Just a hobby… or sew it seams


Delilah Kramer

The pants in question

From the basement of my house came a soft whirring sound. My grandmother was sewing, carefully guiding fabric through her old Kenmore sewing machine as a kindergarten aged Delilah watched. Over the next few years, I would learn to sew, under her guidance.
We began with bags and pillow cases, so little me could master a straight stitch and get in the habit of sewing seams with the fabric right sides together (also known as “pretty-pretty”). These bags were far from perfect, only sometimes hemmed, and rarely had straps. Occasionally I would attach a button, but without a button hole to match it. While my creations were barely usable, I was learning skills that would stick with me ten years later.
As I grew up, I started sewing more independently, only needing the occasional help from my grandmother with threading the bobbin (a small spool of thread that goes inside of the machine) or changing out the needle. My sewing projects switched over to altering clothes; I had a new obsession with thrifting, and often needed to take in the waist on pants, or remove the sleeves from a shirt.
Rather than looking up tutorials, my learning was based on estimating and experimenting. This was in part inspired by Micarah Tewers, who makes amazingly chaotic Youtube sewing tutorials. This meant my results were wildly inconsistent, but I was gaining more knowledge of why things work the way they do, and was having more fun than I would have if I had followed a tutorial.
Recently, I’ve been sewing clothes from scratch. I buy sewing patterns from a variety of sources, but primarily from Etsy so I can purchase from a small business or young designer. I buy fabric from Joann Fabric, which unfortunately seems to contain more fleece and cotton than any useful apparel fabric. For pants or shorts, I go with linen, corduroy or jean, and for a top I typically choose a stretchy knit fabric. You should always use the fabric recommended in the pattern you’ve bought, although I break that rule occasionally.
At the start of a project, I can be found sitting on the floor of my living room with fabric and pattern pieces stretched out around me, cutting out pieces until usually 10:00 or 11:00 at night, usually with an episode of Critical Role in the background.
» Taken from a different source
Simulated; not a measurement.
{"formula": "Zr3Cu2In3", "space_group": "P-62m", "property": "relaxed structure and formation energy", "method": {"name": "r²SCAN", "program": "dft", "known_error": "On alloys and other crystals with few anions or none in our tests, it missed measured formation enthalpies by 0.05 eV per atom and volumes by 1.5% on average. Its competing phases and elements may have used any of our builds. Put on one zero, their energies agreed within 0.13 meV per atom in nine of ten, but about one magnetic run in fifty ended in another state."}, "notes": ["A learned potential took the relaxation's first steps, and DFT finished it. No distortion of lower symmetry was looked for, except any that an order of spins or orbitals brings, so the crystal may be unstable against one.", "The hull is built from a list of measured and predicted phases of these elements, in the same method. Most of those were relaxed by a learned potential and then loosely by DFT, which in a few left the potential's cell as it was.", "In our tests the cohesive energies of 22 transition metals missed by 0.4 eV per atom on average, and a compound carries its elements' errors in proportion.", "The states at the Fermi level are averaged over about 0.1 eV.", "The formation energy is relative to ω-Zr (lower in r²SCAN than its usual form), fcc Cu and tetragonal In.", "Our list of phases has no other structure of this formula, so none was compared."], "values": {"formation_energy_eV_per_atom": -0.334, "energy_above_hull_meV_per_atom": 31, "cohesive_energy_eV_per_atom": 4.34, "band_gap_eV": 0.0, "states_at_fermi_level_per_eV_per_atom": 0.73, "unenhanced_sommerfeld_coefficient_mJ_per_K2_per_mol_of_atoms": 1.72, "density_g_per_cm3": 7.9, "volume_Å3_per_atom": 19.59, "magnetic_order": "none", "dimensions_of_bonding": 3, "is_polar": false, "nearest_neighbours_Å": {"Zr–Cu": 2.78, "Cu–In": 2.87}, "neighbours": {"Zr": "4 Cu at 2.78 Å, 6 In (2 at 3.06 and 4 at 3.12 Å) and 2 Zr at 3.34 Å", "Cu": "6 Zr at 2.78 Å and 3 In at 2.87 Å", "In": "2 Cu at 2.87 Å, 4 In (2 at 3.04 and 2 at 3.34 Å) and 6 Zr (2 at 3.06 and 4 at 3.12 Å)"}, "shortest_distances_of_other_pairs_Å": {"Cu–Cu": 3.34}, "lowest_mixture_of_other_formulas": [{"formula": "Zr2In3", "space_group": "P4/m", "share_of_atoms": 0.417, "formation_energy_eV_per_atom": -0.42, "structure_is_from": "Alexandria"}, {"formula": "Zr2Cu2In", "space_group": "P4_2/mnm", "share_of_atoms": 0.417, "formation_energy_eV_per_atom": -0.344, "structure_is_from": "OQMD"}, {"formula": "Cu2ZrIn", "space_group": "Fm-3m", "share_of_atoms": 0.167, "formation_energy_eV_per_atom": -0.281, "structure_is_from": "the Materials Project"}], "energy_above_that_mixture_meV_per_atom": 31}, "structure": {"cell": {"a": 7.363, "c": 3.338}, "sites": [["Zr", "3f", 0.4125, 0, 0], ["Cu", "2d", "1/3", "2/3", 0.5], ["In", "3g", 0.7612, 0, 0.5]], "relaxed_in": "r²SCAN", "before_relaxation": {"source": "a calculated one from the Alexandria database", "space_group": "P-62m", "cell": {"a": 7.471, "c": 3.309}, "sites": [["Zr", "3f", 0.4111, 0, 0], ["Cu", "2d", "1/3", "2/3", 0.5], ["In", "3g", 0.7622, 0, 0.5]]}}, "notes_on_the_results": {"notes": ["The relaxed crystal is itself among the listed phases, one from Alexandria.", "No lower state came from starting with parallel or opposed spins."]}, "run_times": {"relaxation_and_ground_state": ["The learned potential PET-MAD, first guess at the structure, which DFT may not use (8 atoms): 11 s on 4 vCPUs (AMD EPYC).", "r²SCAN single point, 11 runs: from 8 s (8 atoms, 275 k-points, light settings) to 37 s (16 atoms, 150 k-points, spin-polarised, light settings) on 4 vCPUs (AMD EPYC), summing to 3.5 min.", "r²SCAN single point, 3 runs (16 atoms, spin-polarised, light settings): from 24 s (216 k-points) to 37 s (198 k-points) on 16 vCPUs (AMD EPYC), summing to 88 s.", "r²SCAN relaxation (8 atoms, 275 k-points, 5 steps): 22 s on 4 vCPUs (AMD EPYC).", "r²SCAN single point with band energies (8 atoms, 324 k-points, bands at 144 k-points): 35 s on 4 vCPUs (AMD EPYC).", "Together these used 42 vCPU-minutes."]}}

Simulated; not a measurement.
{"formula": "Ba9Nb10O30", "space_group": "P-1", "property": "relaxed structure and formation energy", "method": {"name": "r²SCAN", "program": "dft", "known_error": "On oxides and halides in our tests, it missed measured formation enthalpies by 0.07 eV per atom and volumes by 1% on average. Its competing phases and elements may have used any of our builds. Put on one zero, their energies agreed within 0.13 meV per atom in nine of ten, but about one magnetic run in fifty ended in another state."}, "notes": ["A learned potential took the relaxation's first steps, and DFT finished it. No distortion of lower symmetry was looked for, except any that an order of spins or orbitals brings, so the crystal may be unstable against one.", "The hull is built from a list of measured and predicted phases of these elements, in the same method. Most of those were relaxed by a learned potential and then loosely by DFT, which in a few left the potential's cell as it was.", "In our tests the cohesive energies of 22 transition metals missed by 0.4 eV per atom on average, and a compound carries its elements' errors in proportion.", "The states at the Fermi level are averaged over about 0.1 eV.", "A label such as Ba1 counts that element's sites, in the structure's order.", "The formation energy is relative to bcc Ba, bcc Nb and O₂ molecules.", "Our list of phases has no other structure of this formula, so none was compared.", "The relaxed crystal is itself among the listed phases, one from the Materials Project."], "values": {"formation_energy_eV_per_atom": -3.124, "energy_above_hull_meV_per_atom": 0, "cohesive_energy_eV_per_atom": 6.55, "band_gap_eV": 0.0, "states_at_fermi_level_per_eV_per_atom": 0.24, "unenhanced_sommerfeld_coefficient_mJ_per_K2_per_mol_of_atoms": 0.57, "density_g_per_cm3": 6.46, "volume_Å3_per_atom": 13.87, "magnetic_order": "none", "dimensions_of_bonding": 3, "is_polar": false, "nearest_neighbours_Å": {"Nb–O": 2.01, "Ba–O": 2.84}, "neighbours": {"Ba1, Ba2, Ba3, Ba4 and Ba5": "12 O at 2.84 to 2.92 Å [BaO₁₂ cuboctahedron]", "Nb1, Nb2, Nb3, Nb4 and Nb5": "6 O at 2.01 to 2.07 Å [NbO₆ octahedron]", "O1, O2, O4, O5, O8, O10, O11, O14, O15 and O16": "2 Nb at 2.04 to 2.07 Å (179 to 180° apart) and 4 Ba at 2.88 to 2.92 Å", "O3, O6, O7, O9, O12 and O13": "2 Nb at 2.01 to 2.02 Å (175 to 176° apart) and 3 Ba at 2.84 to 2.88 Å"}, "shortest_distances_of_other_pairs_Å": {"Ba–Nb": 3.48}, "lowest_mixture_of_other_formulas": [{"formula": "Ba13Nb14O42", "space_group": "P-1", "share_of_atoms": 0.939, "formation_energy_eV_per_atom": -3.122, "structure_is_from": "the Materials Project"}, {"formula": "BaNb2O6", "space_group": "P2_1/c", "share_of_atoms": 0.061, "formation_energy_eV_per_atom": -3.121, "structure_is_from": "the Materials Project"}], "energy_above_that_mixture_meV_per_atom": -2}, "structure": {"cell": {"a": 9.123, "b": 9.121, "c": 9.128, "alpha": 101.53, "beta": 113.55, "gamma": 90.03}, "sites": [["Ba", "1a", 0, 0, 0], ["Ba", "2i", 0.1978, 0.1052, 0.5001], ["Ba", "2i", 0.1984, 0.5984, 0.9946], ["Ba", "2i", 0.395, 0.6976, 0.4994], ["Ba", "2i", 0.3989, 0.1999, 0.0001], ["Nb", "2i", 0.0003, 0.2527, 0.7474], ["Nb", "2i", 0.1968, 0.8457, 0.746], ["Nb", "2i", 0.1979, 0.3526, 0.2529], ["Nb", "2i", 0.396, 0.4511, 0.7472], ["Nb", "2i", 0.4, 0.9497, 0.2499], ["O", "1e", 0.5, 0.5, 0], ["O", "1f", 0.5, 0, 0.5], ["O", "2i", 0.0005, 0.2466, 0.247], ["O", "2i", 0.0999, 0.0498, 0.7498], ["O", "2i", 0.1, 0.3003, 0.0001], ["O", "2i", 0.1011, 0.8047, 0.4997], ["O", "2i", 0.1016, 0.5511, 0.2462], ["O", "2i", 0.2, 0.8503, 0.25], ["O", "2i", 0.2033, 0.3477, 0.7536], ["O", "2i", 0.3004, 0.15, 0.2502], ["O", "2i", 0.2997, 0.8996, 0.9998], ["O", "2i", 0.3052, 0.3991, 0.5], ["O", "2i", 0.3045, 0.6526, 0.7532], ["O", "2i", 0.3999, 0.45, 0.2498], ["O", "2i", 0.3998, 0.9503, 0.7496], ["O", "2i", 0.4998, 0.7501, 0.2501]], "relaxed_in": "r²SCAN", "before_relaxation": {"source": "a calculated one from the Materials Project", "space_group": "P-1", "cell": {"a": 9.198, "b": 9.201, "c": 9.206, "alpha": 101.51, "beta": 113.54, "gamma": 90.03}, "sites": [["Ba", "1a", 0, 0, 0], ["Ba", "2i", 0.1978, 0.1047, 0.5], ["Ba", "2i", 0.1987, 0.5985, 0.9953], ["Ba", "2i", 0.3954, 0.6975, 0.4995], ["Ba", "2i", 0.3989, 0.2, 0.0001], ["Nb", "2i", 0.0004, 0.2529, 0.7474], ["Nb", "2i", 0.1968, 0.8456, 0.746], ["Nb", "2i", 0.1977, 0.3525, 0.2529], ["Nb", "2i", 0.3957, 0.4511, 0.7471], ["Nb", "2i", 0.4, 0.9497, 0.2498], ["O", "1e", 0.5, 0.5, 0], ["O", "1f", 0.5, 0, 0.5], ["O", "2i", 0.0004, 0.2462, 0.2465], ["O", "2i", 0.0998, 0.0498, 0.7496], ["O", "2i", 0.1, 0.3004, 0], ["O", "2i", 0.1013, 0.8048, 0.4998], ["O", "2i", 0.1016, 0.5511, 0.2463], ["O", "2i", 0.2001, 0.8501, 0.2501], ["O", "2i", 0.2035, 0.3476, 0.7539], ["O", "2i", 0.3002, 0.1499, 0.2501], ["O", "2i", 0.2997, 0.8997, 0.9998], ["O", "2i", 0.3052, 0.3989, 0.5], ["O", "2i", 0.3045, 0.6526, 0.7534], ["O", "2i", 0.4, 0.45, 0.25], ["O", "2i", 0.3999, 0.9501, 0.7497], ["O", "2i", 0.4999, 0.7502, 0.2501]]}}, "notes_on_the_results": {"notes": ["Through their 12 O, Ba1 and Ba5 each share faces with 6 Ba and 8 Nb, and corners with 10 Ba. Through their 12 O, Ba2 to Ba4 each share faces with 5 Ba and 8 Nb, and corners with 11 Ba. Through their 6 O, Nb1 to Nb4 each share faces with 7 Ba, and corners with 6 Nb (Nb–O–Nb 175 to 180°). Through its 6 O, Nb5 shares faces with 8 Ba, and corners with 6 Nb (Nb–O–Nb 179 to 180°).", "No lower state came from starting with parallel or opposed spins. The first, coarse run had moments, which died in the relaxation."]}, "run_times": {"relaxation_and_ground_state": ["The learned potential PET-MAD, first guess at the structure, which DFT may not use (49 atoms): 12 s on 4 vCPUs (Intel Xeon).", "r²SCAN single point, 3 runs (49 atoms, spin-polarised): from 4 s to 4 s (both of those: 36 k-points, light settings) on one H100 GPU, summing to 11 s.", "r²SCAN single point, 9 runs: from 14 s (49 atoms, 48 k-points, light settings) to 62 s (98 atoms, 24 k-points, spin-polarised, light settings) on 16 vCPUs (AMD EPYC), summing to 6.0 min.", "r²SCAN single point, 4 runs (49 atoms, 36 k-points, light settings): from 34 s to 1.9 min (spin-polarised) on 4 vCPUs, summing to 4.9 min.", "r²SCAN relaxation, 2 runs (49 atoms, 60 k-points, spin-polarised, 5 steps): 78 to 79 s each on 16 vCPUs (AMD EPYC).", "r²SCAN single point with band energies (49 atoms, 72 k-points, bands at 202 k-points): 2.2 min on 16 vCPUs (AMD EPYC).", "Together these used 3.2 vCPU-hours and 11 s of an H100."]}}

My fabric scissors are still the same ones my grandmother and I had used ten years prior.
Once all my pattern pieces are cut out, I move on to pinning and sewing. My grandmother’s old Kenmore machine still works beautifully despite being more than 50 years-old, and by now I’m well acquainted with its quirks and features. I begin a project by changing out my needle to one suited for the fabric, and then begin sewing. Since most of my sewing is done in the evenings, I’ve stolen one of my father’s shop lights to give me better lighting, and can be found hunched over in the bright corner of my living room that is my sewing area. I don’t have a serger, but I find that an overlock stitch works quite well for most of my needs.

Sewing the day away (Delilah Kramer)

For items with zippers, pockets, or more complex steps, I’ll follow the instructions, but for simple shirts or seams, I feel confident in my ability to alter a pattern and sew without instructions. I own just one shirt pattern (Kiana Bonollo’s “Cap Sleeve Mock Neck Top” from Etsy) but I am comfortable changing the length, neck style, and sleeve style as needed, so I can get tank tops and turtlenecks out of the t-shirt pattern. Patterns can be tricky at first, and understanding how flat pieces will end up looking when assembled and put on a body is even more of a challenge. After so many years of sewing, I’ve gotten much better at it, but still mess up on occasion, and end up with a collar that is too tight, or a shirt that is too cropped.
I’ve learned to use additional features of my sewing machine as I’ve needed them. Recently I bought a twin needle, so my hems can look more professional. I’ve also learned how to use the buttonhole foot, to get cleaner button holes. Despite owning the sewing machine for far longer than I have, my grandmother had never learned to use that feature and was impressed with the results I was able to produce.
The clothes I make certainly aren’t perfect. A pair of shorts I made have the pockets on backwards, and one of my shirts has a hole in the collar. They may not be good enough to sell, but they’re good enough for me to wear. I like being able to make things fit me perfectly, and I also am glad I’m not contributing to the fast fashion industry. When I make my own clothes, the only person being paid less than minimum wage is me!
I’m not entirely sure what my future in sewing may look like. Designing clothes and making patterns certainly appeals to me, although I don’t have the training or experience to do it professionally. I don’t currently feel confident enough to sell my creations, especially without owning the original design, but I think in the future, that may be something I would like to pursue.
All of this is to say, if you’re unsure of what to get me for Christmas, a gift card to Joann Fabric would be much appreciated.